Mitchell, Maine’s Senate president, said she has a track record of working with the community to ensure that the effects of budget cuts are not disproportionate.

“I walk the walk, I don’t just talk the talk,” she said. “You have lots of choices, but the important thing to know is, who can you trust to get the job done for you?”

The veteran lawmaker pointed out that tough decisions will have to be made because of the economy, but she touted her past leadership as evidence she would be the best choice for the future.

“Over all my opportunities to serve in the Maine Legislature or as a selectwoman in Vassalboro, I have never found the silver bullet to deal with the mental health problems,” Mitchell said. “We do have some systems in Maine that do work. But far too many people are in the street out here in Augusta or in the emergency room. I do not want to retire from public service without a better solution than we now have.”

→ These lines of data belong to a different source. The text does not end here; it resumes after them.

crystal & symmetry & case & method & remark & result & observed \\
\hline
Mg2Zn6S5Se3 & P3m1 & Hg substituting for Zn (site 3 of 6), 1 in 18 & M06-SX & - & calculated largest energy gap near the Fermi level 2.708 eV; calculated energy of the lowest unoccupied state relative to the highest occupied state 2.708 eV & - \\
Ca2GeP2 & Cmc21 & neutral P on the Ge site (P(Ge)), 30-atom supercell, referenced to the pure elements & N12 & doubtful: it includes the strain energy of another functional's geometry & E_f 0.56 eV & - \\
6R-TaS2 & - & Sn atom occupying a Ta lattice site (Sn(Ta)) (site 2 of 2), sublattice concentration 1/8 & rVV10 & - & energy of substitution 3.92 eV & - \\
V2Mo2C3 & C2/m & (001) slab, d_slab = 10.2 Å & mBEEF & doubtful: it includes the strain energy of another functional's geometry & E_surf 2.23 J m⁻² & - \\
Rb2LiVS4 & Fddd & (010) slab, d_slab = 16.3 Å & DFT (PBEsol) & - & E_surf 0.23 J m⁻² & - \\
Cu2SiTe3 & Imm2 & - & r2SCAN meta-GGA & - & average DOS within approximately ±0.2 eV of the Fermi level 0.114 states/eV per atom & - \\
Pt3B & P2221 & C atom occupying a B lattice site (C(B)), sublattice concentration 1/8 & r2SCAN meta-GGA & - & average DOS within approximately ±0.4 eV of the Fermi level 0.422 states/eV per atom & - \\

Moody said the prospect of more state budget cuts to programs that serve disabled Mainers is “sobering and real.”

“It’s all about priorities, and you can’t please everyone,” he said. “I don’t want to mislead you. But when someone is disabled, that’s what we pay taxes for. We need those safety nets. You don’t kick someone when they are down.”

Moody said the key to a strong safety net is a strong economy.

“We’ve got to go back to empowering the people for what we can do and have government stop getting in the way of progress, forward momentum,” he said. “We’ve kind of lost our way a bit — we’ve become a nation of consumers. We need to be a country built on being a nation of producers. And Maine can lead that charge. We’ve got it all right here. We’ve got to get government out of the way of private enterprise so they can expand, and a vibrant economy is a vibrant society.”